Sean Stein Smith (20:23):

I think probably one of the basic problems that they’re going to encounter is how these blockchains talk to each other, right? How they, how they interoperate with each other. So, so we, good example that I was given is how much trouble is it at a big firm to upgrade your email system or your answering machine system? It’s always a huge mess, right? Upgrading your email system in house, right? Just inside your company. Now, uh, imagine trying to build a network to connect over 200 banks, over 500 banks, how ever big it is on top of your current systems, which aren’t perfect either. Right? And imagine all of those problems and the bugs and the coding errors and the gaps and the missing information that could possibly happen. I’d say that that’s probably the biggest issue. How they interoperate and then sort of a one B is how this ultimately gets treated from a regulatory point of view, right? So are there policies in place to make sure that as we’re transitioning or that as banks or as consumers transition from the current system to a blockchain system, how do we make sure that all of the rules and the protections, the guidelines, the frameworks, all the rest are kept in place as the whole process changes, right? So how do we keep the rules still in force and working as the whole process that they’re trying to enforce changes overnight? Right. So how does that process work?

Terry Tateossian (21:48):

Yeah. Now the 200 banks that you’re talking about, are they building their own private blockchain where it’s closed off into those particular banks and how do you envision that work?

Sean Stein Smith (22:01):

Sure. So, so from all of the, you know, data published by JP Morgan, basically they had built that, right? So basically what they did at a very high level was take the public blockchain, Ethereum, and then sort of take that source code, edit it, tweak it to make it work for them internally. And then called quorum. Basically try to create their own version of Ethereum built for their commercial payment network. And then JP Morgan serves the role as the organizing firm, but that had from basically of this IIN and so then they’d been asking banks to sign up to be a part of it. And so as a result of that, those other banks, those 200 banks, 300 banks, how ever many are signed up right at the go live date will then be linked in to that JP Morgan blockchain. That’s what a private blockchain. Hold that thought.

Terry Tateossian (22:52):

Let’s take a quick break and thank our sponsors. The production of the amplified podcast has been brought to you by social fixed medium social fixed, a transformational growth hacker agency focused on emerging technology platforms, video and podcast production, content marketing and overall startup strategy. Social fixed has helped over 300 clients generate millions of dollars in revenue fund raising and a profit. If you’d like help launching or growing your business, visit [inaudible] dot com

Terry Tateossian (23:29):

and what would be some of the areas that would be transformed through the use of this technology for them? Like what’s going to change for these banks?

Sean Stein Smith (23:38):

Sure. So I’d say probably the most obvious thing that is unchanged, first one, how long it takes transactions, who told you settle. Right? And so from a consumer point of view, I go use Apple pay to go buy some pizza. I’m done in two seconds. That transaction, it can take up to four business days to actually settle out on the back ends. That’s forever these days. I mean, I mean that’s an eternity and it’s that way because of all of the different correspondent bank relationships of correspondent balances, people have to be involved. And the fact that there are so many different systems that have to talk to each other. So if you’re able to get an industry standard or an industry platform set up where all of us basically agree to do things in a certain way, then that could really cut down on it.

:::

What to produce>
Using the podcast transcript above, please answer these questions briefly.
(a) Which public blockchain's source code did JP Morgan take and edit?
(b) How many clients is Social Fixed said to have helped?
(c) Up to how many business days can the pizza transaction take to settle on the back end?

Data section>

:::

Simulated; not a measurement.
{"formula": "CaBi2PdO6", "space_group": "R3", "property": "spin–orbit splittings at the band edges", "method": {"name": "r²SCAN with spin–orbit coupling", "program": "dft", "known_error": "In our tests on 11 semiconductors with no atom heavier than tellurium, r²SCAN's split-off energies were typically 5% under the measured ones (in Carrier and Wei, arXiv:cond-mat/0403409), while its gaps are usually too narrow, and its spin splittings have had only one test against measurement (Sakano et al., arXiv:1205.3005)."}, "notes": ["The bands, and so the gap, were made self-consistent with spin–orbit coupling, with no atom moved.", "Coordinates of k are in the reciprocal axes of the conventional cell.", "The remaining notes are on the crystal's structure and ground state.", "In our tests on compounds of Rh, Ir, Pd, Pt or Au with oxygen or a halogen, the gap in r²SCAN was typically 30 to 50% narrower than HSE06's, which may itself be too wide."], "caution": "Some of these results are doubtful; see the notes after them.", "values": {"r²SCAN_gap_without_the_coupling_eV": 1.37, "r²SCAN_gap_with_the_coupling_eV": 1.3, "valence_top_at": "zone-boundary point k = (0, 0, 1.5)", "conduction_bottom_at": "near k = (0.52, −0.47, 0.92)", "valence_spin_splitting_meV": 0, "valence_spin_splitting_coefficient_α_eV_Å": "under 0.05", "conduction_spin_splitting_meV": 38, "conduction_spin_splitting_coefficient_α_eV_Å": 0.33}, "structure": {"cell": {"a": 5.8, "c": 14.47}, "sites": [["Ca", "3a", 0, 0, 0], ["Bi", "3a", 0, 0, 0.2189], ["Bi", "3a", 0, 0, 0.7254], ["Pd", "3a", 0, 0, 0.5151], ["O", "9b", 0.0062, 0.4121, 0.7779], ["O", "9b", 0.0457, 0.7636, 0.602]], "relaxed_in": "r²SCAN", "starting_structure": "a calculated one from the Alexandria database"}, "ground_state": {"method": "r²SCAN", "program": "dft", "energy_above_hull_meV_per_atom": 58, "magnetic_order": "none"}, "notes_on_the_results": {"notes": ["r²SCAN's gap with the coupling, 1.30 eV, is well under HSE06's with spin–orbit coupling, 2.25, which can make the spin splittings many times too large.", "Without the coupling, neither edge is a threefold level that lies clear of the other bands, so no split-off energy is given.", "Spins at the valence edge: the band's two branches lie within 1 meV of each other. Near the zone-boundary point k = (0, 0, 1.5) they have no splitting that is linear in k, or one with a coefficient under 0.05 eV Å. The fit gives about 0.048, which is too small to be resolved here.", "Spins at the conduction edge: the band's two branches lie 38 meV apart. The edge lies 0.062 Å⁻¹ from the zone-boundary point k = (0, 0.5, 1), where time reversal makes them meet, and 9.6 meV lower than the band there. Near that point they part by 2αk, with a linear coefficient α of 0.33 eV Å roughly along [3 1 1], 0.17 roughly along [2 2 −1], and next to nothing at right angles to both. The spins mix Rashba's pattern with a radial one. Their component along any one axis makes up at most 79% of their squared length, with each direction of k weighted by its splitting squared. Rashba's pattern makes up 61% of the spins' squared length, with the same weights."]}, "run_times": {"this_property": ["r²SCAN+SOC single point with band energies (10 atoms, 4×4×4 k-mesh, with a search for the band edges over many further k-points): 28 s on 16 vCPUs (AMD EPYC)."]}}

:::

Task result>
(a) Ethereum
(b) Over 300
(c) Four